Translation: Google needs as much information about you as it can get to stay ahead of competing Yahoo and Microsoft search engines. Keeping tabs on users makes regulators, especially those in Europe, uneasy, prompting them to press Google and other search engine makers to justify why they monitor—and save—info on users' Web habits. A federal court in July ordered Google to turn over to Viacom log-in names and Internet protocol (IP) addresses it had collected on people watching videos at Google's YouTube site. The ruling highlighted the extent to which Google has been gathering intel on users as well the fact that courts will accept the quietly gathered info as evidence in cases.
The company's blog notes that Google engineers have developed methods for preserving more of the data's utility while also anonymizing IP addresses sooner.
Data privacy is an issue that has tripped up other popular Web sites' ambitions as well. Last November, Facebook launched an advertising service called Beacon that shared information about users' online activity—such as buying movie tickets online—with other Facebook members. The social networking Web site, however, neglected to ask its users if they wanted data about other sites they visited or the things they bought online automatically posted to their profile pages. That information went to users designated by members as friends. A group of users on Aug. 12 sued Facebook and several other companies, including Blockbuster, Fandango, Overstock.com and Hotwire.com, in U.S. District Court in San Jose, Calif., charging that they had violated federal and state privacy laws.
In July, the U.S. Senate commerce committee held a hearing on the issue. "We need to take a closer look, I think, at Internet users' privacy as the field of online advertising develops," Sen. Byron Dorgan (D–ND) said during the hearing. "I'm concerned about users' ability to control [their personal] information."
Europe's Data Protection Working Party, an independent European Union advisory body on the protection of personal data with offices in 27 European countries, in April published a paper on its Web site stating that there must be a balance between the Internet's openness and the protection of the Internet users' personal data.
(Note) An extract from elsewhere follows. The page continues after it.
According to DFT-LDA, B20 FeSi (under 4 GPa) has an atomic volume of 10 Å³ per atom.
At the GGA-PBE level, rock salt VN shows an atomic volume of 9 Å³ per atom. Experiment gives it a volume of 8.82 Å³/atom (293 K, diffraction).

Search engines, the paper says, are both controllers of user data (such as the IP addresses and individual search histories they collect from them) and gateways to all of the information the Web contains. In the former role, search engines are bound by Europe's Data Protection Directive, but in the second role are not held as primarily responsible under European data protection law for the personal data they process.
The impact of Google's decision to cut the links between users and their searches (and, so, documenting their Web habits) reveals how complex the Internet—and issues surrounding it—has become. All of that data out there for free; all you need is a little help (from a search engine) to find what you're looking for. But is it worth compromising your privacy to get it?